Example text with a variable command:

Price from a variable: {showvar: $FOO.PRICE} EUR

The showvar command is converted to a numeric placeholder by the safeguard feature:

Price from a variable: 9990000000001999 EUR

To avoid this being formatted into a price (and thus breaking the Mailcode command), simply enable the Mailcode support in the currency parser via the expectMailcode() method:

use Mailcode\Mailcode;
use Mistralys\CurrencyParser\PriceParser;
use Mistralys\CurrencyParser\PriceFilter;

$text = 'Price from a variable: {showvar: $FOO.PRICE} EUR';

// Replace Mailcode commands with placeholders
$safeguard = Mailcode::create()->createSafeguard($text);
$safeText = $safeguard->makeSafe();

$currencyParser = PriceParser::create()
    ->expectCurrency('EUR')
    ->expectMailcode();

// Format all currencies in the text
$formattedText = PriceFilter::create($currencyParser)
    ->filterString($safeText);

// Restore the Mailcode commands
$filteredText = $safeguard->makeWhole($formattedText);

NOTE: This will only work with the default Mailcode placeholder delimiters. Using a custom delimiter is not supported.

Handling multi-currency documents

In documents with multiple currencies, if they use the same symbol (USD and CAD for example), one must be set as default.

Philosophy

There is an excellent money library for PHP, Money. This library does not attempt to reproduce the same functionality - it was developed for an application in particular, which requires the formatting to be fully whitespace-aware. The methodology in general is focused on the filtering aspect, whereas Money is a full-fledged financial calculation tool.

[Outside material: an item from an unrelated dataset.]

27.11], [6.73, 9.31, 27.67], [4.81, 10.61, 28.09], [4.81, 6.1, 28.3], [6.74, 7.31, 28.9], [10.59, 1.53, 2.1], [8.66, 0.33, 2.7], [8.66, 4.84, 2.91], [10.59, 3.54, 3.34], [10.59, 8.05, 3.9], [8.66, 6.74, 4.31], [8.67, 11.22, 4.92], [10.59, 9.94, 5.31], [10.59, 2.89, 5.64], [8.67, 1.63, 6.21], [8.67, 6.09, 6.59], [10.59, 4.79, 7.03], [10.59, 9.31, 7.56], [8.67, 8.02, 7.95], [8.67, 0.97, 8.5], [10.61, 11.22, 8.94], [10.59, 4.15, 9.31], [8.66, 2.89, 9.87], [8.66, 7.4, 10.2], [10.59, 6.12, 10.58], [10.62, 10.56, 11.23], [8.67, 9.28, 11.62], [8.66, 2.23, 12.17], [10.59, 0.95, 12.59], [10.58, 5.44, 12.8], [8.65, 4.24, 13.4], [8.66, 8.52, 13.85], [10.61, 7.26, 14.26], [10.56, 0.13, 14.79], [8.64, 10.38, 15.23], [8.65, 4.61, 15.76], [10.58, 5.92, 16.18], [10.59, 1.49, 16.72], [8.65, 2.74, 17.13], [8.64, 10.02, 17.59], [10.56, 11.23, 18.21], [10.58, 6.72, 18.4], [8.66, 8.01, 18.83], [8.66, 3.49, 19.37], [10.58, 4.8, 19.8], [10.57, 0.34, 20.42], [8.65, 1.62, 20.81], [8.65, 8.66, 21.13], [10.58, 9.91, 21.69], [10.58, 5.46, 22.08], [8.66, 6.76, 22.52], [8.65, 2.25, 23.05], [10.58, 3.53, 23.45], [10.58, 10.56, 23.97], [8.66, 0.31, 24.41], [8.66, 7.41, 24.8], [10.58, 8.66, 25.36], [10.58, 4.16, 25.69], [8.66, 5.44, 26.08], [8.66, 0.97, 26.69], [10.58, 2.27, 27.1], [10.58, 9.31, 27.67], [8.66, 10.61, 28.09], [8.66, 6.1, 28.3], [10.59, 7.31, 28.9], [2.94, 7.22, 14.21]], "top_of_the_easiest_route_A": [[2.89, 6.93, 0.26], [0.96, 5.62, 0.68], [0.96, 10.05, 1.24], [2.89, 8.79, 1.65], [2.89, 3.01, 29.35], [0.96, 4.27, 29.76], [0.96, 11.39, 30.32], [2.89, 1.16, 30.74], [6.74, 6.93, 0.26], [4.81, 5.62, 0.68], [4.81, 10.05, 1.24], [6.74, 8.79, 1.65], [6.74, 3.01, 29.35], [4.81, 4.27, 29.76], [4.81, 11.39, 30.32], [6.74, 1.16, 30.74], [10.59, 6.93, 0.26], [8.66, 5.62, 0.68], [8.66, 10.05, 1.24], [10.59, 8.79, 1.65], [10.59, 3.01, 29.35], [8.66, 4.27, 29.76], [8.66, 11.39, 30.32], [10.59, 1.16, 30.74], [2.89, 1.53, 2.09], [0.96, 0.33, 2.7], [0.96, 4.83, 2.9], [2.89, 3.54, 3.33], [2.89, 8.04, 3.89], [0.96, 6.74, 4.31], [0.96, 11.21, 4.91], [2.89, 9.93, 5.3], [2.89, 2.88, 5.63], [0.96, 1.63, 6.19], [0.96, 6.08, 6.58], [2.89, 4.78, 7.02], [2.89, 9.29, 7.55], [0.96, 8.01, 7.94], [0.96, 0.97, 8.47], [2.89, 11.22, 8.91], [2.89, 4.13, 9.29], [0.96, 2.88, 9.85], [0.96, 7.37, 10.19], [2.89, 6.09, 10.57], [2.88, 10.57, 11.18], [0.96, 9.26, 11.61], [0.96, 2.23, 12.15], [2.88, 0.93, 12.58], [2.89, 5.43, 12.79], [0.96, 4.22, 13.4], [0.96, 8.51, 13.85], [2.89, 7.25, 14.25], [2.87, 0.15, 14.8], [0.96, 10.37, 15.24], [0.96, 4.59, 15.77], [2.9, 5.9, 16.18], [2.9, 1.46, 16.76], [0.96, 2.73, 17.16], [0.96, 10.01, 17.6], [2.92, 11.17, 18.21], [2.9, 6.73, 18.39], [0.97, 8.0, 18.83], [0.96, 3.51, 19.39], [2.9, 4.82, 19.8], [2.9, 0.33, 20.42], [0.96, 1.61, 20.79], [0.96, 8.67, 21.13], [2.88, 9.93, 21.72], [2.89, 5.46, 22.08], [0.96, 6.76, 22.52], [0.96, 2.24, 23.05], [2.88, 3.54, 23.45], [2.88, 10.57, 23.99], [0.96, 0.32, 24.43], [0.96, 7.41, 24.8], [2.89, 8.66, 25.37], [2.88, 4.17, 25.7], [0.96, 5.45, 26.09], [0.96, 0.97, 26.7], [2.89, 2.28, 27.11], [2.89, 9.32, 27.67], [0.96, 10.61, 28.1], [0.96, 6.1, 28.31], [2.89, 7.31, 28.91], [6.74, 1.53, 2.09], [4.81, 0.33, 2.7], [4.81, 4.83, 2.9], [6.74, 3.54, 3.33], [6.74, 8.04, 3.89], [4.81, 6.74, 4.3], [4.81, 11.21, 4.92], [6.74, 9.93, 5.3], [6.74, 2.88, 5.63], [4.81, 1.62, 6.19], [4.81, 6.08, 6.58], [6.74, 4.78, 7.01], [6.74, 9.29, 7.54], [4.81, 8.01, 7.94], [4.81, 0.97, 8.47], [6.74, 11.22, 8.91], [6.74, 4.13, 9.29], [4.81, 2.88, 9.85], [4.81, 7.37, 10.18], [6.74, 6.09, 10.57], [6.74, 10.56, 11.18], [4.81, 9.26, 11.58], [4.81, 2.22, 12.15], [6.74, 0.93, 12.58], [6.74, 5.43, 12.78], [4.81, 4.22, 13.39], [4.81, 8.5, 13.82], [6.74, 7.25, 14.24], [6.74, 0.13, 14.79], [4.79, 10.39, 15.16], [4.82, 4.57, 15.75], [6.74, 5.89, 16.14], [6.74, 1.42, 16.75], [4.82, 2.72, 17.16], [4.87, 9.93, 17.47], [6.74, 11.16, 18.31], [6.74, 6.77, 18.32], [4.86, 8.05, 18.91], [4.82, 3.52, 19.39], [6.74, 4.85, 19.8], [6.74, 0.36, 20.49], [4.81, 1.64, 20.82], [4.8, 8.68, 21.2], [6.74, 9.92, 21.73], [6.74, 5.47, 22.09], [4.81, 6.76, 22.55], [4.81, 2.26, 23.06], [6.74, 3.54, 23.45], [6.74, 10.57, 24.0], [4.81, 0.32, 24.42], [4.81, 7.41, 24.82], [6.74, 8.66, 25.38], [6.74, 4.16, 25.7], [4.81, 5.44, 26.09], [4.81, 0.97, 26.7], [6.74, 2.27, 27.11], [6.74, 9.32, 27.68], [4.81, 10.61, 28.1], [4.81, 6.1, 28.31], [6.74, 7.31, 28.91], [10.59, 1.53, 2.09], [8.66, 0.33, 2.7], [8.66, 4.83, 2.9], [10.59, 3.54, 3.33], [10.59, 8.04, 3.89], [8.66, 6.74, 4.3], [8.66, 11.21, 4.92], [10.59, 9.93, 5.3], [10.59, 2.88, 5.63], [8.66, 1.62, 6.19], [8.66, 6.08, 6.58], [10.59, 4.78, 7.02], [10.59, 9.29, 7.55], [8.66, 8.01, 7.94], [8.66, 0.97, 8.47], [10.59, 11.22, 8.91], [10.59, 4.13, 9.29], [8.66, 2.88, 9.85], [8.66, 7.37, 10.18], [10.59, 6.09, 10.58], [10.59, 10.57, 11.18], [8.66, 9.26, 11.58], [8.67, 2.22, 12.15], [10.6, 0.93, 12.58], [10.59, 5.43, 12.79], [8.66, 4.22, 13.39], [8.67, 8.5, 13.82], [10.59, 7.25, 14.25], [10.6, 0.15, 14.8], [8.68, 10.38, 15.16], [8.66, 4.57, 15.75], [10.58, 5.9, 16.18], [10.58, 1.46, 16.76], [8.65, 2.72, 17.16], [8.6, 9.93, 17.48], [10.55, 11.17, 18.21], [10.58, 6.73, 18.39], [8.63, 8.05, 18.9], [8.65, 3.52, 19.39], [10.58, 4.82, 19.8], [10.58, 0.33, 20.42], [8.67, 1.64, 20.82], [8.67, 8.68, 21.19], [10.6, 9.93, 21.71], [10.59, 5.46, 22.08], [8.67, 6.76, 22.55], [8.67, 2.26, 23.06], [10.59, 3.54, 23.45], [10.59, 10.57, 23.99], [8.66, 0.32, 24.42], [8.66, 7.41, 24.82], [10.59, 8.66, 25.37], [10.59, 4.16, 25.7], [8.66, 5.44, 26.09], [8.66, 0.97, 26.7], [10.59, 2.28, 27.11], [10.59, 9.32, 27.67], [8.66, 10.61, 28.1], [8.66, 6.1, 28.31], [10.59, 7.31, 28.91], [6.72, 9.05, 18.07]]}, "notes_on_the_results": {"doubts": ["For B as an interstitial, or on a site beside an interstitial Si atom, in the perfect crystal: in DD-PBE0, the program doubts its electronic state at its lowest form."]}, "run_times": ["search for forms and paths on the learned potential PET-MAD (205 atoms): 5,081 s on 16 vCPUs (AMD EPYC).", "r²SCAN relaxations of forms, paths and saddles in the DFT code, 56 runs (205 to 217 atoms): 114 to 17,572 s each on 8 vCPUs (AMD EPYC, Intel Xeon).", "search for forms and paths on the learned potential PET-MAD, 20 runs (205 to 217 atoms): 4 to 11,876 s each on 8 vCPUs (AMD EPYC, Intel Xeon).", "r²SCAN single point, with a search for lower electronic states, in the DFT code, 17 runs (204 to 217 atoms): 214 to 1,197 s each on 8 vCPUs (AMD EPYC, Intel Xeon).", "HSE06 stresses of the perfect crystal, for its lattice, in the DFT code (2 atoms): 7 s on 16 vCPUs (AMD EPYC).", "HSE06 single point, with a search for lower electronic states, in the DFT code, 6 runs (205 to 217 atoms): 22 to 35 s each on one H200.", "r²SCAN electronic permittivity of the perfect crystal (2 atoms): 3 s on 16 vCPUs (AMD EPYC).", "DD-PBE0 stresses of the perfect crystal, for its lattice, in the DFT code (2 atoms): 12 s on 16 vCPUs (AMD EPYC).", "DD-PBE0 single point, with a search for lower electronic states, in the DFT code, 7 runs (205 to 217 atoms): 25 to 37 s each on one H200.", "PBEsol stresses of the perfect crystal, for its lattice, in the DFT code (2 atoms): 3 s on 16 vCPUs (AMD EPYC).", "PBEsol single point, with a search for lower electronic states, in the DFT code, 8 runs (204 to 217 atoms): 182 to 560 s each on 8 vCPUs (AMD EPYC, Intel Xeon).", "HSE06 single point, with a search for lower electronic states, in the DFT code, 2 runs (204 to 216 atoms): 25 to 27 s each on one H100.", "DD-PBE0 single point, with a search for lower electronic states, in the DFT code (204 atoms): 27 s on one H100.", "r²SCAN band edges of the perfect crystal (2 atoms): 3 s on 16 vCPUs (AMD EPYC).", "HSE06 band edges of the perfect crystal (2 atoms): 5 s on 16 vCPUs (AMD EPYC).", "DD-PBE0 band edges of the perfect crystal (2 atoms): 5 s on 16 vCPUs (AMD EPYC).", "PBEsol band edges of the perfect crystal (2 atoms): 3 s on 16 vCPUs (AMD EPYC).", "r²SCAN single point, with a search for lower electronic states, in the DFT code (217 atoms): 20 s on one H200.", "PBEsol single point, with a search for lower electronic states, in the DFT code (217 atoms): 17 s on one H200."]}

The two libraries can be used together: Prices have a method to get their value in money integer style.

// (int)5000
$money = \Mistralys\CurrencyParser\parsePrice('$50')->getAsMoney();

NOTE: The built-int locale-based formatting may vary slightly from a library like Money. This is due to the formatting rules defined in the application for which the library was developed.

Contributing

Contributions are always welcome. The library does not currently aim to include all worldwide currencies, but we are open tp any you may be able to add via pull requests. Look in the Currencies folder to get an overview of what's there.